■ **WORK TASK**:
Reproduce word for word, from the entries below, the line with "of 0.38 mₑ.", the line with "SrNiAl2 [R3m], (11-20)", and every line between them, and nothing more.

■ **Saved data entries**:
..........

Simulation summary

Compound & Space group & System & Functional & Result & lab value \\
\hline
CrCa$_{2}$O$_{4}$ & #64 & - & r2SCAN+U & cell volume per atom 11.6 A^3/atom & - \\
FeLi$_{3}$O$_{4}$ & #5 & - & r2SCAN+U & cell volume per atom 8.5 A^3/atom & - \\
AlPO4 & Imm2 & - & PBE & heat of formation -2.57 eV atom⁻¹ & AlPO4 (phase not stated): formation enthalpy = -1733.8 kJ/mol (single crystal, 298 K) \\
Hg$_{5}$K$_{2}$Cl$_{12}$ & #216 & - & r2SCAN+rVV10 & mass per unit volume 3.90 g/cc; E$_{compound}$ − E$_{competing}$ phases 201 meV/atom; E$_{coh}$ 2.07 eV atom⁻¹ & - \\
ZnBaBr$_{4}$ & #88 & - & G0W0 with spin-orbit coupling & theoretical bandgap energy 6.06 eV & - \\
PtF$_{4}$ & #64 & non-spin-polarized & PBE & mass per unit volume 6.39 g/cc; E$_{coh}$ 3.21 eV atom⁻¹; D(E$_{F}$) 0.40 per eV per atom & PtF4 (Fdd2): density = 7.08 g/cm³ \\
ZnCr$_{6}$Si & #200 & - & r2SCAN & highest magnetic moment on any atom 2.32 Bohr magnetons; volume magnetization μ$_{0M}$ 0.00 T; absolute spin polarisation at the Fermi level 0.0 %; ferromagnetic stabilization energy relative to the lowest competing magnetic order -73 meV per magnetic atom & - \\
AlBS$_{3}$ & #9 & - & HSEsol & heat of formation -0.81 eV atom⁻¹ & - \\
Mg$_{2}$AgF$_{7}$ & #2 & - & r2SCAN & cell volume per atom 15.0 A^3/atom & - \\
RhCuTl$_{2}$Br$_{6}$ & #148 & - & HSE06 & theoretical min. direct gap 1.43 eV & - \\
AlLi$_{5}$Se$_{4}$ & #11 & - & PBE & theoretical bandgap energy 2.85 eV & band gap = 3.65 eV (monoclinic Li5GaS4-type, powder, diffuse reflectance spectroscopy) \\
wurtzite ZnS & P63mc & - & G0W0 with the Wannier-Mott model (from r2SCAN) & lowest direct exciton energy (G0W0+BSE) 3.68 eV & - \\
AlCuO$_{2}$ & #119 & - & PBE & heat of formation -1.92 eV atom⁻¹ & - \\
MoSrRa$_{2}$O$_{6}$ & #4 & - & r2SCAN & theoretical bandgap energy 2.48 eV & - \\
RbF$_{3}$ & #166 & - & HSE06 & theoretical bandgap energy 4.26 eV & - \\
α-quartz SiO$_{2}$ & - & - & PBE & mass per unit volume 2.49 g/cc; E$_{compound}$ − E$_{competing}$ phases 10 meV/atom; E$_{coh}$ 6.38 eV atom⁻¹ & density = 2.65 g/cm³ (β-quartz (low-temperature form, trigonal), 293 K), cohesive energy = 6.41 eV per atom (α-quartz) \\
Hf3N4 & R-3m & - & PBE & net magnetization 0.00 μB per atom & - \\
Co$_{2}$Cs$_{2}$O$_{5}$ & #15 & - & r2SCAN+U & highest magnetic moment on any atom 2.75 Bohr magnetons; volume magnetization μ$_{0M}$ 0.00 T; ferromagnetic stabilization energy relative to the lowest competing magnetic order -425 meV per magnetic atom & - \\
NiZrS2 & C2/m & - & HSE06 & theoretical min. direct gap 0.80 eV & - \\
Sn$_{3}$Ti$_{4}$Li & #188 & - & PBE & mass per unit volume 6.10 g/cc; E$_{compound}$ − E$_{competing}$ phases 59 meV/atom; E$_{coh}$ 4.34 eV atom⁻¹; D(E$_{F}$) 1.05 per eV per atom & - \\
ordered SrBr$_{0.5}$Cl$_{1.5}$ & #224 & - & DD-r2SCANH with spin-orbit coupling & theoretical bandgap energy 7.81 eV & - \\
Zr$_{2}$ScICl$_{6}$ & #149 & - & r2SCAN+rVV10 & mass per unit volume 3.54 g/cc; E$_{compound}$ − E$_{competing}$ phases 52 meV/atom; E$_{coh}$ 4.58 eV atom⁻¹ & - \\
inverse spinel Fe$_{2}$CuO$_{4}$ & #74 & element: Fe & PBEsol+U+V & mean linear-response U 6.24 eV; mean linear-response V (metal–ligand) 1.16 eV; d character of the VBM (PBEsol+U+V) 15 % & - \\
RuScBa$_{2}$O$_{6}$ & #225 & - & r2SCAN & mass per unit volume 6.36 g/cc; E$_{compound}$ − E$_{competing}$ phases -98 meV/atom; E$_{coh}$ 5.91 eV atom⁻¹ & - \\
First-principles data

(0001)-oriented hcp Pd surface (space group P6₃/mmc), thickness t = 9.1 Å by DFT (PBE) → electron work function 5.27 eV; vs measured: Pd (Fm-3m): work function = 5 eV (photoelectric)
(11-20)-oriented trigonal PbGeSi₄ surface (space group P3m1), thickness t = 4.1 Å by r2SCAN meta-GGA → electron work function 4.69 eV
MgLu2Ga (space group Fm-3m), (110) surface, 7.5 Å film by DFT (PBEsol) → electron work function 3.91 eV
tetragonal SnCuO₂ (space group P4mm), atomically thin sheet, thickness of 3 layers by DFT-LDA (remark: doubtful: the k-mesh, or the interpolation on it, may be too coarse) → electron work function 5.29 eV
NiH (space group Fm-3m), (001) surface, 5.6 Å film by BLYP → electron work function 4.08 eV
(1 0 0)-oriented tetragonal ZrCo₂Si₂ surface (space group I4/mmm), thickness t = 9.3 Å by DFT (PBE) → electron work function 4.25 eV
(1 0 0)-oriented tetragonal Cu₃SbSe₄ surface (space group I-42m), thickness t = 14.3 Å by DFT (PBE) → electron work function 5.00 eV
Co2FeSi (space group Fm-3m), (110) surface, 4.0 Å film by DFT (PBE) → electron work function 4.73 eV
(0 0 1)-oriented orthorhombic PdNbSi surface (space group Pnma), thickness t = 15.0 Å by DFT (PBE) → electron work function 4.21 eV
(0 1 0)-oriented monoclinic ZrHfCN surface (space group P2₁/m), thickness t = 4.9 Å by DFT (PBE) → electron work function 3.42 eV
trigonal Pt₂Se₃Te (space group P3m1), atomically thin sheet, thickness of 2 layers by PBE+D3(BJ) (remark: doubtful) → electron work function 4.75 eV
hexagonal MoSeTe (space group P6₃mc), atomically thin sheet, thickness of 4 layers by rev-vdW-DF2 (remark: doubtful) → electron work function 5.68 eV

DFT results

α-ZrNCl (Pmmn) was studied in HSE06 with spin-orbit coupling where it matters, averaged at 300 K, over all directions, where its mean hole mass in HSE06 equals 0.71 mₑ.
Within HSE06 with spin-orbit coupling where it matters, averaged at 300 K, BaPbSe2 (I4_1/amd) (carriers: both) is found to have a mean hole mass in HSE06 of 0.45 mₑ.
Within HSE06 with spin-orbit coupling where it matters, averaged at 300 K, ZnGeAsP (Cc) (carriers: both) is found to have a mean hole mass in HSE06 of 0.38 mₑ.
Within HSE06 with spin-orbit coupling where it matters, averaged at 300 K, over all directions, K5Na2Mg7H8F13 (P-4m2) (carriers: holes) is found to have a mean hole mass in HSE06 of 1.14 mₑ.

tetragonal YRh2Zn2 (100) [P4/mbm, tetragonal], 7.2 Å film | rev-vdW-DF2 | electronic density of states near the Fermi level (within about 0.2 eV) 0.506 states/eV per atom
tetragonal Ag2CuSnSe4 (100) [I-42m, tetragonal], 11.4 Å film | r2SCAN meta-GGA | electronic density of states near the Fermi level (within about 0.2 eV) 0.429 states/eV per atom
Ti4CO [I41md], (110) surface, 7.4 Å film | HSE06 hybrid DFT | electronic density of states near the Fermi level (within about 0.2 eV) 0.637 states/eV per atom
Y5S6 [C2/m], (010) surface, 11.5 Å film | DFT (PBEsol) (remark: doubtful: the average over energy may be far from the value at the Fermi level itself, and can even change the other way) | electronic density of states near the Fermi level (within about 0.2 eV) 0.475 states/eV per atom
orthorhombic MnFe2Ga (100) [Immm, orthorhombic], 8.8 Å film | DFT (PBEsol) | electronic density of states near the Fermi level (within about 0.2 eV) 0.940 states/eV per atom | spin polarization around the Fermi energy 17.73 % | largest local magnetic moment (spin contribution) 3.727 Bohr magnetons
hexagonal TaMo2C (11-20) [P6_3/mmc, hexagonal], 7.5 Å film | HSE03 | electronic density of states near the Fermi level (within about 0.2 eV) 0.632 states/eV per atom
SrNiAl2 [R3m], (11-20) surface, 8.4 Å film | DFT (PBEsol) (remark: doubtful) | electronic density of states near the Fermi level (within about 0.2 eV) 0.629 states/eV per atom
orthorhombic BaPtPdAl2 (110) [Cmme, orthorhombic], 8.9 Å film | HSE06 hybrid DFT | electronic density of states near the Fermi level (within about 0.2 eV) 0.425 states/eV per atom
orthorhombic Ta5Pt [Cmmm, orthorhombic] | DFT (PBEsol) | electronic density of states near the Fermi level (within about 0.2 eV) 0.767 states/eV per atom
tetragonal Nb3Si2 (100) [P4/mbm, tetragonal], 13.4 Å film | optB88-vdW | electronic density of states near the Fermi level (within about 0.2 eV) 0.699 states/eV per atom
tetragonal ordered TiIn0.8Ga0.2 (110) [P4/mmm, tetragonal], 8.3 Å film | HSE06 hybrid DFT | electronic density of states near the Fermi level (within about 0.2 eV) 0.750 states/eV per atom
orthorhombic SrZnGa (100) [Imm2, orthorhombic], 9.2 Å film | HSE06 hybrid DFT | electronic density of states near the Fermi level (within about 0.2 eV) 0.382 states/eV per atom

First-principles data

crystal; case; method; remark; reaction energy of filling the O vacancy (negative if favourable) (from ½N2, charge 0 when empty and -1 when filled, Fermi level at the conduction band minimum) [eV]
N_O in amorphous Ga-Zn oxide (Ga:Zn = 5:1); Ga–O bond distances of 1.79, 1.88 and 1.91 Å at this oxygen site before the defect is introduced; DD-PBE0; "a learned potential made the glass; not checked against measurements, and a related check on crystals missed; one site in one model"; -0.92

Computed values

BaCa2N2 [P-3m1] by r²SCAN → net spin moment 0.0 μ_B/atom
Al in +3% strained Si(001) in the presence of Br (Δμ = −0.4 eV) by r2SCAN → critical Δμ for surface clearing -1.12 eV, average of the surface stress 0.102 N/m, distance to the nearest phase boundary 0.68 eV
12 nm of Si with 2×10²⁰ cm⁻³ P on 1×10¹⁷ cm⁻³ B, after 0.7 s at 950 °C by r2SCAN solubility by mass action in a pair-diffusion simulation → surface active concentration C_act 11.9 10¹⁹ cm⁻³
La2RuIr [I4/mmm], (101) surface by r2SCAN+rVV10 → surface energy per unit area 1.0 J m⁻²
ZrNF [Pmmn] by r2SCAN+D4 → mean atomic volume 13 Å3/atom
OsZn4 [P-3m1] by GGA-PBEsol → density ρ 10.85 g/cm^3, DOS at E_F 0.50 per eV per atom
NaSnBr3 [R-3] by a fit to the RPA's screening (on r2SCAN's bands) → range-separation parameter 1.12 Å⁻¹
Ge-substituted ATO-type GaPO4 in the H form by the DFT code (rVV10) → E_bind(NH3) 130 kJ mol⁻¹, E_bind(H2O) 83.8 kJ mol⁻¹, density ρ 2.92 g/cm^3, maximum diameter of a sphere that can diffuse through 4.0 Å
Ba2CuO2I [R-3m], (10-17)-oriented surface by r2SCAN+rVV10 → surface energy per unit area 0.5 J m⁻²
Cs5GdO4 [Cmc21] by r²SCAN (remark: the magnetic order is undecided) → site magnetic moment (max.) 6.80 μB, μ_0M 0.28 T, energy advantage of parallel spin alignment over the best alternative arrangement 0.0 meV per magnetic atom
La2PaPO4 [R-3m] by r²SCAN → density ρ 7.23 g/cm^3, E_compound − E_competing phases 45 meV atom⁻¹, E_coh 7.01 eV atom⁻¹
HfOSe [P4/nmm] by HSE06 → theoretical E_gap 1.7 eV
Al2V2Re2O15 [R-3m] by LDA → formation energy per atom -2.4 eV atom⁻¹
FeB-type GdCu by r²SCAN → mean atomic volume 22 Å3/atom; vs experimental value: GdCu (Pm-3m): volume 21.47 Å³/atom (diffraction)
Li3InO3 [P-31m] by r²SCAN → net spin moment 0.0 μ_B/atom
CN/3C-SiC(111) (Si face, ε = +1%) by GGA-PBEsol → reaction energy for surface grafting 0.302 eV per site
RbKSiF6 [F-43m] by r²SCAN → net spin moment 0.0 μ_B/atom
Zr2WTc [Fm-3m], (111) surface by r2SCAN+rVV10 → surface energy per unit area 2.6 J m⁻²
TiHCl [R-3m] by r2SCAN+rVV10 (remark: the magnetic order is undecided) → net spin moment 0.0 μ_B/atom
K2NaLu3O6 [C2/m] by HSE06 → theoretical E_gap 5.3 eV
HfO2: polar orthorhombic HfO2 with 1 Al and 3 H added, and 1 Hf removed, structure 941622 by PBEsol → E − E_initial -1.01 eV
zavaritskite (BiOF) by HSE06 → theoretical direct band gap 4.55 eV; vs experimental value: band gap 3.64 eV (optical gap)
YCuPb [P63mc] by r²SCAN → mean atomic volume 22 Å3/atom
SrO2 [I4/mmm], compare: structure by GGA-PBEsol → volume calculated with the PBEsol functional 13.61 Å3/atom, E_f (PBEsol) -1.974 eV atom⁻¹; vs experimental value: volume 13.76 Å³/atom (diffraction), formation enthalpy -153.6 kcal/mol, or -2.22 eV/atom (298 K)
formula  symmetry  system  method  result
SbTaAs2Cl2  P3m1  at 2 GPa  PBE+D3(BJ)  volume 21.5 Å³ per atom
rhombohedral Fe1 O3 P1  R3m  -  DFT-PBEsol  hole mass (harmonic mean over directions) 2.563 m_e; largest spin moment on one atom 3.746 μB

Computed values

Q: What does HSE06 on r2SCAN geometries give for a Zn atom (bonded to 4 O; 2.73 Å from the defect) at interstitial H (charge +1; as a hydroxyl; nearest metals In at 2.6 Å, Zn at 2.7 Å, Zn at 2.7 Å, Zn at 2.7 Å and Ga at 3.3 Å) in low-density a-InGaZnO4 model with ρ = 5.24 g·cm⁻³ (remark: such values missed their lab check; a learned potential made the glass)?
A: The quadrupole coupling C_Q of ⁶⁷Zn is 32.7 MHz.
First-principles data

r2SCAN meta-GGA predicts that ScCuIn2 intermetallic (I4/mmm) has a magnetic moment of 0.0 μB/atom.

..........

■ **ANSWER TO THIS EXERCISE**:
Within HSE06 with spin-orbit coupling where it matters, averaged at 300 K, ZnGeAsP (Cc) (carriers: both) is found to have a mean hole mass in HSE06 of 0.38 mₑ.
Within HSE06 with spin-orbit coupling where it matters, averaged at 300 K, over all directions, K5Na2Mg7H8F13 (P-4m2) (carriers: holes) is found to have a mean hole mass in HSE06 of 1.14 mₑ.

tetragonal YRh2Zn2 (100) [P4/mbm, tetragonal], 7.2 Å film | rev-vdW-DF2 | electronic density of states near the Fermi level (within about 0.2 eV) 0.506 states/eV per atom
tetragonal Ag2CuSnSe4 (100) [I-42m, tetragonal], 11.4 Å film | r2SCAN meta-GGA | electronic density of states near the Fermi level (within about 0.2 eV) 0.429 states/eV per atom
Ti4CO [I41md], (110) surface, 7.4 Å film | HSE06 hybrid DFT | electronic density of states near the Fermi level (within about 0.2 eV) 0.637 states/eV per atom
Y5S6 [C2/m], (010) surface, 11.5 Å film | DFT (PBEsol) (remark: doubtful: the average over energy may be far from the value at the Fermi level itself, and can even change the other way) | electronic density of states near the Fermi level (within about 0.2 eV) 0.475 states/eV per atom
orthorhombic MnFe2Ga (100) [Immm, orthorhombic], 8.8 Å film | DFT (PBEsol) | electronic density of states near the Fermi level (within about 0.2 eV) 0.940 states/eV per atom | spin polarization around the Fermi energy 17.73 % | largest local magnetic moment (spin contribution) 3.727 Bohr magnetons
hexagonal TaMo2C (11-20) [P6_3/mmc, hexagonal], 7.5 Å film | HSE03 | electronic density of states near the Fermi level (within about 0.2 eV) 0.632 states/eV per atom
SrNiAl2 [R3m], (11-20) surface, 8.4 Å film | DFT (PBEsol) (remark: doubtful) | electronic density of states near the Fermi level (within about 0.2 eV) 0.629 states/eV per atom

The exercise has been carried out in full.